[hist-analytic] Carnap and Grice on "logical"
Jlsperanza at aol.com
Jlsperanza at aol.com
Fri Mar 5 12:26:05 EST 2010
In a message dated 3/5/2010 9:29:36 A.M. Eastern Standard Time,
rbj at rbjones.com writes:
If we insist that only the
"logical" features of the language can be taken into account
then we get a narrower conception of logical truth than of
analyticity, but we also get one which must surely be
language relative, and therefore does not really warrant (in
my opinion) the very nice label "logical truth", which
should go to something really important, like Hume's "Truths
of Reason" or Aristotle's "Demonstrative (or intuitively
certain)" (which is one of the ways Hume explicates "truth
of reason").
-----
Thanks v. much for the explanation. I guess I won't be using 'logical
constant' for a while. Grice does speak of 'device' in various contexts:
They seem to be "logical devices" but he just says
"formal devices" in WoW:ii, first page.
and he has both the turth-functors (monadic, -; dyadic: &,v, ->) and the
three quantifiers ((x), (Ex) and (ix)). This gives the list as comprising,
let's see _seven_ formal devices. He does not mean to be complete, because
his point is about "some of the formal devices". And he is not into the
mathematic, as you say, first-order predicate-calculus (we agree there that's
the stuff of mathematics) BUT of what he calls, vaguely, 'philosophical
logic' (as opposed to 'philosophy of logic'). I think Grice and Strawson were in
this informal campaign of highering the status of what they were doing,
from "philosophy of logic" -- where they would be philosophers doing logic --
to "philosophical logic" where they would be logicians philosophising.

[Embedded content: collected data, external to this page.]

DFT results

We ran PBEsol on intermetallic Hf<sub>6</sub>W<sub>3</sub>Pd<sub>2</sub>Au (space group Cmmm) and found that its near-Fermi-level density of states (DOS, window half-width ≈ 0.4 eV) is 0.716 states/eV per atom, its VRH shear modulus G is 63.96 GPa, its isotropic Young's modulus in the Voigt–Reuss–Hill (VRH) scheme is 170.8 GPa, its highest zone-center phonon frequency of the computed cell is 170.1 cm^-1, its ΔE<sub>mix</sub> vs. P4/mmm Hf<sub>2</sub>WPd and P4/mmm Hf<sub>2</sub>WAu is 3.773 meV atom⁻¹ and its VRH Poisson's ratio is 0.336.
We ran PBEsol on MoCo (space group P4/mmm) and found that its near-Fermi-level density of states (DOS, window half-width ≈ 0.4 eV) is 0.804 states/eV per atom.
We ran r²SCAN on intermetallic Ba<sub>2</sub>Au (space group C2/m) and found that its near-Fermi-level density of states (DOS, window half-width ≈ 0.4 eV) is 0.897 states/eV per atom and its highest zone-center phonon frequency of the computed cell is 98.47 cm^-1.
When Al2In3NAs4 (space group Cm) is calculated with PBEsol, the near-Fermi-level density of states (DOS, window half-width ≈ 0.4 eV) is 0.045 states/eV per atom, the VRH shear modulus G is 33.87 GPa, the isotropic Young's modulus in the Voigt–Reuss–Hill (VRH) scheme is 87.63 GPa, the highest zone-center phonon frequency of the computed cell is 654.6 cm^-1, the ΔE<sub>mix</sub> vs. Imm2 In<sub>5</sub>NAs<sub>4</sub> and Imm2 Al<sub>5</sub>NAs<sub>4</sub> is -5.220 meV atom⁻¹ and the VRH Poisson's ratio is 0.294.
We ran HSE06 on Co<sub>2</sub>LaSiGe (space group I4mm) and found that its near-Fermi-level density of states (DOS, window half-width ≈ 0.4 eV) is 0.292 states/eV per atom, its highest zone-center phonon frequency of the computed cell is 382.3 cm^-1 and its ΔE<sub>mix</sub> vs. I4/mmm LaCo<sub>2</sub>Ge<sub>2</sub> and I4/mmm LaCo<sub>2</sub>Si<sub>2</sub> is -1.410 meV atom⁻¹.
When Nb2V4N3 (space group C2) is calculated with r2SCAN+rVV10, the near-Fermi-level density of states (DOS, window half-width ≈ 0.4 eV) is 0.561 states/eV per atom.
We ran LDA on intermetallic Mn<sub>2</sub>FePt<sub>9</sub> (space group P-3m1) and found that its near-Fermi-level density of states (DOS, window half-width ≈ 0.4 eV) is 0.914 states/eV per atom, its spin polarization near the Fermi level is 0.89 % and its largest local spin magnetic moment μ<sub>spin</sub> is 3.548 Bohr magnetons.
When tantalum niobium nitride (Ta<sub>2</sub>NbN<sub>3</sub>) (space group P-62c) is calculated with r2SCAN+SOC, the near-Fermi-level density of states (DOS, window half-width ≈ 0.4 eV) is 0.117 states/eV per atom.
We ran HSE06 on intermetallic PtAu<sub>2</sub>Hg (space group Cmm2) and found that its near-Fermi-level density of states (DOS, window half-width ≈ 0.4 eV) is 0.256 states/eV per atom.
We ran BEEF-vdW on CrW3Cu4Al4 (space group I4mm) and found that its near-Fermi-level density of states (DOS, window half-width ≈ 0.4 eV) is 0.451 states/eV per atom and its ΔE<sub>mix</sub> vs. P4/nmm CrCuAl and P4/nmm WCuAl is 10.76 meV atom⁻¹.
When intermetallic Nb<sub>10</sub>MnRe (space group I4/mmm) is calculated with WC, the near-Fermi-level density of states (DOS, window half-width ≈ 0.4 eV) is 0.980 states/eV per atom.
When HfTa2W3C6 (space group P4/mmm) (on the lattice of HfTa2Nb3C6) is calculated with PBEsol, the near-Fermi-level density of states (DOS, window half-width ≈ 0.4 eV) is 0.405 states/eV per atom.
We ran PBEsol on intermetallic AgCuGa<sub>4</sub> (space group P4/mmm) and found that its near-Fermi-level density of states (DOS, window half-width ≈ 0.4 eV) is 0.293 states/eV per atom.
We ran r²SCAN on yttrium lutetium zirconium phosphide (Y<sub>3</sub>LuZr<sub>2</sub>P<sub>6</sub>) (space group Amm2) and found that its near-Fermi-level density of states (DOS, window half-width ≈ 0.4 eV) is 0.262 states/eV per atom, its highest zone-center phonon frequency of the computed cell is 335.7 cm^-1 and its ΔE<sub>mix</sub> vs. I4/mmm Y<sub>2</sub>ZrP<sub>3</sub> and I4/mmm Lu<sub>2</sub>ZrP<sub>3</sub> is 3.546 meV atom⁻¹.
We ran WC on MgCdRh2Ge (space group Cm) and found that its near-Fermi-level density of states (DOS, window half-width ≈ 0.4 eV) is 0.428 states/eV per atom.
We ran PBEsol on Co<sub>10</sub>SiGe (space group Imm2) (remark: doubtful: it relaxed to a cell whose proportions differ from the given one's by over 8%) and found that its near-Fermi-level density of states (DOS, window half-width ≈ 0.4 eV) is 1.207 states/eV per atom, its spin polarization near the Fermi level is -48.64 %, its VRH shear modulus G is 92.24 GPa, its isotropic Young's modulus in the Voigt–Reuss–Hill (VRH) scheme is 243.7 GPa, its highest zone-center phonon frequency of the computed cell is 344.7 cm^-1 and its largest local spin magnetic moment μ<sub>spin</sub> is 1.349 Bohr magnetons.
When Ti<sub>3</sub>ZrS<sub>7</sub>Se (space group P3m1) is calculated with r2SCAN+rVV10, the near-Fermi-level density of states (DOS, window half-width ≈ 0.4 eV) is 0.220 states/eV per atom.
When Mg3Hf2ZrPd6 (space group Immm) is calculated with PBEsol, the near-Fermi-level density of states (DOS, window half-width ≈ 0.4 eV) is 0.606 states/eV per atom.
We ran rSCAN on intermetallic HfTi<sub>2</sub>Ir<sub>9</sub> (space group P-3m1) and found that its near-Fermi-level density of states (DOS, window half-width ≈ 0.4 eV) is 0.681 states/eV per atom.
We ran OFR2 on yttrium scandium oxide (Y<sub>3</sub>ScO) (space group Pm-3m) and found that its near-Fermi-level density of states (DOS, window half-width ≈ 0.4 eV) is 1.182 states/eV per atom.
We ran HSE06 on intermetallic MoWV<sub>8</sub> (space group P-1) and found that its near-Fermi-level density of states (DOS, window half-width ≈ 0.4 eV) is 0.974 states/eV per atom and its ΔE<sub>mix</sub> vs. I4/m MoV<sub>4</sub> and I4/m WV<sub>4</sub> is 0.438 meV atom⁻¹.
When Ge<sub>4</sub>Sn (space group C2/m) is calculated with r²SCAN, the near-Fermi-level density of states (DOS, window half-width ≈ 0.4 eV) is 0.034 states/eV per atom.
We ran vdW-DF on ZrTiN (space group Cmmm) and found that its near-Fermi-level density of states (DOS, window half-width ≈ 0.4 eV) is 0.599 states/eV per atom and its ΔE<sub>mix</sub> vs. Pnnm Zr<sub>2</sub>N and Pnnm Ti<sub>2</sub>N is 23.32 meV atom⁻¹.
We ran BEEF-vdW on zirconium aluminum carbide (Zr<sub>2</sub>AlC) (space group C2/m) and found that its near-Fermi-level density of states (DOS, window half-width ≈ 0.4 eV) is 0.414 states/eV per atom.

Matter of style -- Similarly, he saw himself as a philosophical psychologist,
rather than as a philosopher of mind.
So it's the 'devices'. Other people indeed have used 'operators', and
indeed the abstract idea of an 'operation' may be the best or more faithful to
what we are wanting the 'devices' for. While in "Retrospective Epilogue" he
sticks to the 'connectives', I take his point to be generalised to
'devices' -- so that it can comprise what he says about the Square of Opposition,
e.g. as involving the quantifiers, say -- and not just the monadic
truth-functor ('not' -- that we need to define the "E" and the "O" forms) and the
dyadic truth-functors (that we need, qua "&" and "->", to define "A" and
"I").
I agree with you that 'logical' should be given a higher status and that it
cannot be dependent on the choice of a linguistic framework like that. And
so I see very well Carnap's point in changing from "L" to "A".
It seems authors who have spoken of the 'logical constants' have confused
the things. I take your point very well that these devices can indeed be
referred to in the meta-language, but since by Grice's Bootstrap (Principle
-- don't have a richer metalanguage than you'll ever regret) and since the
meta-language CAN be English, one need not have to go there -- yet.
I'll revise for other uses of 'logical', with Grice.